Hey there, time traveller!
This article was published 11/5/2013 (1559 days ago), so information in it may no longer be current.

WHEN the First National Conference on Residential Schools convened in 1991 in Vancouver, the opening address was delivered by the Chief of Xat'Sull (Soda Creek) First Nation, Bev Sellars. She described how she and the other children at the residential school at Williams Lake, B.C. were treated "like dirt" by the white priests and nuns, ridiculed, and programmed "like robots" to believe that they belonged "to a weak, defective race."

For Sellars, this wasn't an education; it was instead, "training for self-destruction."


A lawyer who at one time worked with the B.C. Treaty Commission, Sellars here recounts in this frank, angry and defiant memoir the full story of her own dehumanizing programming at the school in the 1960s, and how she narrowly avoided self-destruction herself.

While the tragic history of Canada's arrogantly racist experiment in cultural genocide has been documented in such major works as J.R. Miller's Shingwauk's Vision (1996) and A National Crime by John Milloy (1999), Sellars' book joins a smaller but growing body of residential school autobiographies such as Basil Johnston's Indian School Days (1988) and Theodore Fontaine's Broken Circle (2011).

Where Johnston crafted a detailed account of his experiences replete with extensive verbatim conversations, and Fontaine's non-sequential reflections carry the reader along on his personal journey towards healing, Sellars' is a more straightforward and economical telling.

With almost no dialogue and a simple prose style, They Called Me Number One reads like transcribed oral history.

▶ _EXERCISE_
Using the review of Bev Sellars' residential school memoir, give short answers to the following:
(a) In which city and year did the First National Conference on Residential Schools convene?
(b) With what organization did Sellars at one time work as a lawyer?
(c) Which book by Theodore Fontaine is mentioned, and what year is given for it?

▶ _ENTRIES SUPPLIED_

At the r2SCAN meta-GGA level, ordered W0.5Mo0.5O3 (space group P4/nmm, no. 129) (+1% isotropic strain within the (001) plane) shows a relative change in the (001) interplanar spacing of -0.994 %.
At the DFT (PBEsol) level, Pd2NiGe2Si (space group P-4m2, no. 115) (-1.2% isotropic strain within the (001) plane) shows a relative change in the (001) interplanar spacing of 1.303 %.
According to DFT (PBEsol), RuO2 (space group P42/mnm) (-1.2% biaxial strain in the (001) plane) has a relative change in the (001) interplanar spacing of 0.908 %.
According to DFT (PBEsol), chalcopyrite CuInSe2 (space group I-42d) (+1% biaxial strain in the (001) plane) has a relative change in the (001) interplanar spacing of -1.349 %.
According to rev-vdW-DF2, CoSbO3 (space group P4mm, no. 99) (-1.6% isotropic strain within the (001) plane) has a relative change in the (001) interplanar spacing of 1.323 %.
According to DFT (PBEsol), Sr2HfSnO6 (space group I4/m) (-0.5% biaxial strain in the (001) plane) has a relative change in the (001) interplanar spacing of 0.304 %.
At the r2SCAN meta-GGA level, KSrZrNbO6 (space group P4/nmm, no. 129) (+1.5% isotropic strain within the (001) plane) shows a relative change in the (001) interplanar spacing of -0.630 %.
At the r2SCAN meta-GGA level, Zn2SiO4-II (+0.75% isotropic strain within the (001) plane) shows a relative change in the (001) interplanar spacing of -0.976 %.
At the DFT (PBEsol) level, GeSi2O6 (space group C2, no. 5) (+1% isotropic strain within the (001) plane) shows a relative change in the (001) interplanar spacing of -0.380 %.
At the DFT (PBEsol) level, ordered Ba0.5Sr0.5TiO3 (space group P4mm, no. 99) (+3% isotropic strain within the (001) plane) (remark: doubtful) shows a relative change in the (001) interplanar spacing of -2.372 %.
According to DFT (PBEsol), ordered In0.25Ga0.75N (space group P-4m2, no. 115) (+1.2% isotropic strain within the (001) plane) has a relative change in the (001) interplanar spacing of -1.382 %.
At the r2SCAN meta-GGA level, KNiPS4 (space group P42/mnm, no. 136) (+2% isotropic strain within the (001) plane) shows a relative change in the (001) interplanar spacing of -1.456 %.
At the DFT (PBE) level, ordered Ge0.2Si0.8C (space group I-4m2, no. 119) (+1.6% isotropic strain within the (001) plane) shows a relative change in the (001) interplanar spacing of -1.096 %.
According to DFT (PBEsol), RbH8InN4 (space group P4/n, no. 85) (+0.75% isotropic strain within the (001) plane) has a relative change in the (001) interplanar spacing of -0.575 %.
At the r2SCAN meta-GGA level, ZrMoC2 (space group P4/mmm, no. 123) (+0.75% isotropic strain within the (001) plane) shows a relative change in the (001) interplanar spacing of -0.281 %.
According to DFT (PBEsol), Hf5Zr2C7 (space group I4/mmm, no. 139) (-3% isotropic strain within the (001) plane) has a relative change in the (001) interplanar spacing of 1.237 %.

...

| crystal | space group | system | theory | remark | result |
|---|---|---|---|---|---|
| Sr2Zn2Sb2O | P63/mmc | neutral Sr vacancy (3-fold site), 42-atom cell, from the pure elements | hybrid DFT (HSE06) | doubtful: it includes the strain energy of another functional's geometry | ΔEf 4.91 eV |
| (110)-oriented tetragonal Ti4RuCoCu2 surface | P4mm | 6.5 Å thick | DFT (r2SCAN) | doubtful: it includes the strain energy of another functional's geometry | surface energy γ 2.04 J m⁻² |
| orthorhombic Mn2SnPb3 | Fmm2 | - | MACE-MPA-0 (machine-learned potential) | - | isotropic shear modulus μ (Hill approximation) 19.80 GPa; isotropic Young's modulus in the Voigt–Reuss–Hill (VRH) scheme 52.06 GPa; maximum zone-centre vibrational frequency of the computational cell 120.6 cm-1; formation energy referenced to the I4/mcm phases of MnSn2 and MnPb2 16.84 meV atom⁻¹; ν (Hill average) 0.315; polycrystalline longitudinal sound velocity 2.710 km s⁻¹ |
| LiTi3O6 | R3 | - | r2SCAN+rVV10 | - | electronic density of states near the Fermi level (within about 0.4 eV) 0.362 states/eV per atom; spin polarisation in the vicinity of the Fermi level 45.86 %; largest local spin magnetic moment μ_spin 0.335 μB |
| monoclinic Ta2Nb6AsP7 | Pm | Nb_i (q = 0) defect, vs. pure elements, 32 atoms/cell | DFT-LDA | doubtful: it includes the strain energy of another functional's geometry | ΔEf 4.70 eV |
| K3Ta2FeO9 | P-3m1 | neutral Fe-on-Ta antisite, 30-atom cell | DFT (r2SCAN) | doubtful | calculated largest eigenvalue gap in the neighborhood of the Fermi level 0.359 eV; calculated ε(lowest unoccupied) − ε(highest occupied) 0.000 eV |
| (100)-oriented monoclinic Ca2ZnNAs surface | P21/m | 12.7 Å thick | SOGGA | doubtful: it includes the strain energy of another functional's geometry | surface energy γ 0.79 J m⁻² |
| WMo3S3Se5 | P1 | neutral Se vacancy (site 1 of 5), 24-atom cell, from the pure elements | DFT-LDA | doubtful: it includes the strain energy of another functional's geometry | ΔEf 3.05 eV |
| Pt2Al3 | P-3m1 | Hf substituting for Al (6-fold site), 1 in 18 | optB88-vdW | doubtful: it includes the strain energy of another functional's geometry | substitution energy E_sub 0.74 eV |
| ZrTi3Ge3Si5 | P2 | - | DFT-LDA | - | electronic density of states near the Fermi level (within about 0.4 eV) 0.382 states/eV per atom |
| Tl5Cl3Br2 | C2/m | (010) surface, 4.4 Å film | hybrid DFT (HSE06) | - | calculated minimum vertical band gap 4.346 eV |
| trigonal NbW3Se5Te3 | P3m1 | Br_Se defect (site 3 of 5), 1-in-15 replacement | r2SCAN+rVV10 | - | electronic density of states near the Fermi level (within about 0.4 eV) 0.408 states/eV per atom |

...

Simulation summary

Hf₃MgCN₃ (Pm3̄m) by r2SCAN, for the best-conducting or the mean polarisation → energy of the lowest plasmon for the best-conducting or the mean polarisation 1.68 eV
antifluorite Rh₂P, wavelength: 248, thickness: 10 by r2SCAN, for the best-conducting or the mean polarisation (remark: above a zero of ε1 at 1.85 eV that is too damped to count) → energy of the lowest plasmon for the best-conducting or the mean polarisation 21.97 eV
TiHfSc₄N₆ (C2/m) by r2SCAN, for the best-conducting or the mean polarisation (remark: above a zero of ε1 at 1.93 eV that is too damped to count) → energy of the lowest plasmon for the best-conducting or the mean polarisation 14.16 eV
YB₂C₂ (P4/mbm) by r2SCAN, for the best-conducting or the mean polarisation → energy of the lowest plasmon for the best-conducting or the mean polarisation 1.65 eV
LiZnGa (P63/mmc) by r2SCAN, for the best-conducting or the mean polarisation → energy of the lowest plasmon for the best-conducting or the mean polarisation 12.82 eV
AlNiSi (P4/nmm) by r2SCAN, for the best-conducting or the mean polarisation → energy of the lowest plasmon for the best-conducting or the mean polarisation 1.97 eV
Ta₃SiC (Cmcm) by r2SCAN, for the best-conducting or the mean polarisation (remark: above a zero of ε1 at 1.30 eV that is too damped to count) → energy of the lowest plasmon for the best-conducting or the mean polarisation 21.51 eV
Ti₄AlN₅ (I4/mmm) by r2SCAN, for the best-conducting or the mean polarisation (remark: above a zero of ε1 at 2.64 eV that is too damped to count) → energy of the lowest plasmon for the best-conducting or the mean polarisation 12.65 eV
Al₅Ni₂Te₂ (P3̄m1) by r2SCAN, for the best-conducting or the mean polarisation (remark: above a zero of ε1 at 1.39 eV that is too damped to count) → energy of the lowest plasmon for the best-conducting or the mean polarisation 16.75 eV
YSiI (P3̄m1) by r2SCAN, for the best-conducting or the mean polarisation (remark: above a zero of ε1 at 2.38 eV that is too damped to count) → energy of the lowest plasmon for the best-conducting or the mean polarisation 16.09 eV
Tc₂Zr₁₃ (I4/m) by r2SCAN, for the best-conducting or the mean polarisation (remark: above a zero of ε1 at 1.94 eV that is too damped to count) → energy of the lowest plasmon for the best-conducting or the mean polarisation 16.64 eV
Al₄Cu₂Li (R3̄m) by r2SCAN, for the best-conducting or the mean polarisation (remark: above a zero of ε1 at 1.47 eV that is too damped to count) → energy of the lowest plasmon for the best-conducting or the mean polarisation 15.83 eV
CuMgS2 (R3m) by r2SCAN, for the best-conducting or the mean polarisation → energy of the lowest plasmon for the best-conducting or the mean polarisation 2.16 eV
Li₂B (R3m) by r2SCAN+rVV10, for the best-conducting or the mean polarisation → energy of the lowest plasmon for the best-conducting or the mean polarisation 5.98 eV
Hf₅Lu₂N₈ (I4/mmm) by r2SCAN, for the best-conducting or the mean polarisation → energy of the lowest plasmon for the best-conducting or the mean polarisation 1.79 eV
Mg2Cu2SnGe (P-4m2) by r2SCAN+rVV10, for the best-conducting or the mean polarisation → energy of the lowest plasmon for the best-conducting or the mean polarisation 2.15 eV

▶ _COMPLETED EXERCISE_
(a) Vancouver, 1991
(b) The B.C. Treaty Commission
(c) Broken Circle, 2011